James Cameron will be spinning in his Deepsea Challenger. Actually, he’s probably not. $$$.
Going to the cinema on your own is fine, rather enjoyable at times actually. Going to the cinema on your own because no one associated with you will pay actual money to sit through your choice of picture is usually a sign that you’re in for a bad time. Not even faint nostalgia could drag my companions along to witness Alan Taylor’s Terminator Genisys, and when later I confirmed the stark reality of their suspicions they were hardly surprised, merely shrugging with an air of common sense, their $18 safe and secure from the hands of Paramount and Co. So I called this taking one for the team, a vaguely satisfying justification for what was essentially a waste of mine, and everyone else in the world’s time.
The latest flogging of a long destroyed franchise, Genisys is so far removed from the original concept and development of James Cameron’s first two flicks, that, like Jurassic World, it’s simply a shallow interpretation of continuation; part-lazy sequel, part-lazy reboot – which ultimately adds up to little more than a series of audience drawing one-liners and visual throwbacks. It’s great to see Arnie back on the big screen after all these years, and there is at least some rarely well-reasoned exposition thrown in to deal with his aging real life self, but he still inevitably falls far closer to the unfortunate T-800 of T3, rather than his timeless T2 counterpart. The great thing about T2 is that most of the one-liners, despite their cheesy-as-hell nature, didn’t feel too forced. “I’ll be back”, for example, was a well embedded, almost blink-and-you’ll-miss-it moment during the Cyberdyne standoff/tear gas sequence, blending perfectly with the tone of the scene, instead of the blatant OH LOOK HE SAID THE LINE rehash included here. Playing the Terminator for laughs saw the whole thing basically end quality-wise less than five minutes into T3, yet a whole twelve years later they’re still reeling out the same, tired old jokes. He’s a machine in a human world – yeah, we got it, cheers.

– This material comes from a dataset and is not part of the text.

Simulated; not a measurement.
{"formula": "Cs4ICl3", "space_group": "Cmmm", "property": "effective masses", "method": {"name": "r²SCAN+rVV10 without spin–orbit coupling or phonons, as the bare bands' conductivity masses, averaged over each edge's carriers at 300 K", "program": "The DFT code and BoltzTraP2 26.3.1", "known_error": "We have no test on bands as narrow as its holes', whose masses depend strongly on the functional, and whose real carriers often hop as small polarons, while in our tests the electrons' masses of 12 semiconductors were 8% off HSE06's."}, "notes": ["A carrier's mass is the harmonic mean over directions.", "The distance to the next band is the least at one k-point, among the states within 0.1 eV of the edge.", "Spin–orbit coupling on its heavy atoms can change the masses markedly.", "Values are capped at 50 mₑ. A heavier mass is only rough, and the interpolation's noise can make it far too light.", "The remaining notes are on the crystal's structure and ground state.", "The gap of a halide in r²SCAN+rVV10 is typically 25 to 35% too narrow, by our tests.", "With spin–orbit coupling a gap in r²SCAN+rVV10 is usually too narrow, so it needn't be nearer the real one than the gap without."], "structure": {"cell": {"a": 10.066, "b": 14.25, "c": 5.037}, "sites": [["Cs", "4g", 0.2292, 0, 0], ["Cs", "4j", 0, 0.2402, 0.5], ["I", "2c", 0.5, 0, 0.5], ["Cl", "2d", 0, 0, 0.5], ["Cl", "4e", 0.25, 0.25, 0]], "relaxed_in": "r²SCAN+rVV10", "starting_structure": "a calculated one from the Alexandria database"}, "values": {"electron_mass_mₑ": 0.41, "electron_masses_by_direction_mₑ": {"along a": 0.4, "along b": 0.4, "along c": 0.41}, "electron_density_of_states_mass_mₑ": 0.4, "effective_density_of_conduction_states_at_300_K_per_cm3": 6.3e+18, "conduction_bottom_at": "Γ", "distance_to_the_next_conduction_band_eV": 0.24, "hole_mass_mₑ": 3.6, "hole_masses_by_direction_mₑ": {"along c": 1.3, "along a": 14, "along b": "over 50"}, "hole_density_of_states_mass_mₑ": 5.6, "effective_density_of_valence_states_at_300_K_per_cm3": 3.3e+20, "valence_top_at": "Γ", "distance_to_the_next_valence_band_eV": 0.09}, "ground_state": {"method": "r²SCAN+rVV10", "program": "dft", "energy_above_hull_meV_per_atom": 58, "magnetic_order": "none"}, "notes_on_the_results": {"notes": ["Holes, whose edge lies at Γ: 1.33 mₑ along c, 14.0 along a and 310 along b, with a harmonic mean of 3.63. Their density-of-states mass, with all bands and valleys, is 5.60 mₑ. At the edge's own wavevector, the next band lies 0.19 eV lower. Among the states within 0.1 eV of the edge, that vertical distance falls to about 0.09 eV."]}, "run_times": {"this_property": ["r²SCAN+rVV10 single point with band energies (8 atoms, 32 k-points, bands at 33 k-points): 9 s on 4 vCPUs (Intel Xeon).", "r²SCAN+rVV10 single point with band energies, 5 runs (8 atoms, 32 k-points): from 7 s (bands at 49 k-points) to 13 s (bands at 320 k-points) on 16 vCPUs (AMD EPYC), summing to 49 s.", "BoltzTraP2, band interpolation and Boltzmann transport (8 atoms, 5 bands, 377 irreducible k-points): 7 s on 4 vCPUs (AMD EPYC).", "Together these used 14 vCPU-minutes."]}}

The main man isn’t alone – pretty much every character is badly written and poorly performed across the board. Where the umpteenth incarnation of John Connor is concerned, it’s rather ironic that the most interesting interpretation and least irritating portrayal of his character remains immortalised in child form almost twenty-five years on (*tips hat to Eddie Furlong*). Emilia Clarke does her best as Sarah Connor, but she’s a fairly limited actress at best. Character-wise too, it’s a poor piece of casting. Even in her original 1984 days as normal, working, social gal, Sarah was a bit of tomboy who wasn’t merely presented as a standout looker as such. She also looked like she lived in the mid-1980s. Now Sarah is, erm, Emilia Clark, featuring shoehorned boob shots with little to differentiate character from actress. It’s all fairly patronising toward both the character and audience, made worse by Clarke struggling to make any sort of memorable mark. Considering Taylor directed her previously in Game of Thrones, it’s a shame he wasn’t able to drag a third dimension out of her this time around. Having said that, it’s hardly her fault the script is as limited and cringe-worthy as it is. Kyle Reese (Jai Courtney, the dull 21st century action-man personified) is clean-shaven. This alone makes his character untenable. Oh and J.K. Simmons is in there somewhere as a total wreck-head who somehow, in 2017, is still holding down a job as a relatively elevated (i.e. plain clothed) police detective, despite driving around while permanently off his tits on the sauce.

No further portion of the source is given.